If one of the contracting parties which has not issued the alert has evidence suggesting that an item of data is factually incorrect or has been unlawfully stored, it advises the contracting party issuing the alert. The issuing country is obliged to check the communication and, if necessary, correct or delete the item in question. In case the correction or deletion under national law of the issuing country is not possible, the issuing country immediately advises the country that received the application.
If the contracting parties are unable to reach agreement, the contracting party which did not issue the alert shall submit the case to the Joint supervisory authority.
4. Action to correct or delete data in Republic of Slovenia
In Slovenia the right to have factually inaccurate or unlawfully stored data corrected or deleted is regulated by Personal data protection act and Information commissioner act.
In the conformity with Article 32 of the Personal data protection act Ministry of the Interior must on the request of an individual to whom personal data relate, supplement, correct, block or erase personal data contained in the SIS which the individual proves as being incomplete, inaccurate or not up to date, or that they were collected or processed contrary to statute .
The request or objection from Article 32 of this Act is lodged in writing or orally for the record with the Police, Ministry of the Interior. Costs relating to the supplementing, correction and erasure of personal data and of the notification and decision on the objection is borne by the data controller (i.e. Police, Ministry of the Interior).
In case Slovenia has not issued the alert and there are evidence suggesting that an item of data is factually incorrect or has been unlawfully stored, Police, Ministry of the Interior advises the contracting party issuing the alert to correct or delete the data.

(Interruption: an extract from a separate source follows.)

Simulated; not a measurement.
{"formula": "Pd3Bi2Sb2", "space_group": "C2/m", "property": "plasma frequency and Fermi velocity", "method": {"name": "r²SCAN", "program": "The DFT code and BoltzTraP2 26.3.1", "known_error": "In our tests on 28 metals, its plasma frequencies missed the measured ones by 13% in the median and were mostly too high, most of all in the magnets Fe and FeSn, at 1.7 and 2.6 times the measured."}, "notes": ["BoltzTraP2 interpolated the bands from 2635 irreducible k-points. The sums over the Fermi surface are at 300 K, without spin–orbit coupling. The plasma frequency is Drude's, unscreened. All electrons are taken to have one mean free path λ, which isn't calculated. Correlations that make electrons heavier are left out."], "structure": {"cell": {"a": 12.984, "b": 4.161, "c": 6.05, "beta": 92.12}, "sites": [["Pd", "2a", 0, 0, 0], ["Pd", "4i", 0.2688, 0, 0.345], ["Bi", "4i", 0.3528, 0, 0.9122], ["Sb", "4i", 0.1008, 0, 0.625]], "relaxed_in": "r²SCAN", "starting_structure": "a calculated one from the Alexandria database"}, "values": {"plasma_frequency_eV": 4.83, "rms_fermi_velocity_1e5_m_per_s": 7.27, "resistivity_times_mean_free_path_1e-16_ohm_m2": 16.0, "lowest_plasma_frequency_eV": 4.33, "highest_plasma_frequency_eV": 5.23, "resistivity_times_mean_free_path_along_best_axis_1e-16_ohm_m2": 13.7, "resistivity_times_mean_free_path_along_worst_axis_1e-16_ohm_m2": 20.0}, "ground_state": {"method": "r²SCAN", "program": "dft", "energy_above_hull_meV_per_atom": 89, "magnetic_order": "none"}, "notes_on_the_results": {"notes": ["The plasma frequency is 5.23 eV along b, 4.90 at 30° from [101] and 4.33 at 10° from [10−1], with a root mean square of 4.83. On their own k-mesh, these sums have 0.39 states per eV and atom at the Fermi level.", "The resistivity times λ is 13.7 × 10⁻¹⁶ Ω m² along b, 15.5 at 31° from [101] and 20.0 at 9° from [10−1], with a harmonic mean of 16.0."]}, "run_times": {"this_property": ["r²SCAN single point with band energies, 8 runs (7 atoms, 288 k-points): from 13 s (bands at 320 k-points) to 50 s (bands at 1,318 k-points) on 16 vCPUs, summing to 3.4 min.", "BoltzTraP2, band interpolation and Boltzmann transport, 4 runs (7 atoms, 6 bands): from 5 s (137 irreducible k-points) to 33 s (2,635 irreducible k-points) on 4 vCPUs (AMD EPYC), summing to 51 s.", "Together these used 58 vCPU-minutes."]}}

Police, Ministry of the Interior is obliged to perform the supplementing, correction, blocking or deletion of personal data within 15 days of the date of receipt of the request, and to inform the person who lodged the request thereof, or within the same interval to inform him of the reasons why he will not do so. Otherwise the request is deemed to have been refused.
Individual who finds that his rights provided by the Personal data protection act have been violated may in line with Article 34 of the Act request judicial protection for as long as such violation lasts.
If the violation ceases, the individual may file a suit to rule that the violation existed if he is not provided with other judicial protection in relation to the violation.
The competent court decides in the procedure under the provisions of the statute regulating administrative disputes unless otherwise provided by the Personal data protection act.
The procedure is urgent and a priority, meaning that the court is obliged to carry out the procedure as soon as possible.
The procedure in which the court examines the suit is in principle not public. An individual may request the court to bind the data controller, until a final decision is issued in the administrative dispute, to prevent any kind of processing of the disputed personal data.
In the event damages have been inflicted to the individual, he is entitled to claim compensation according to statue.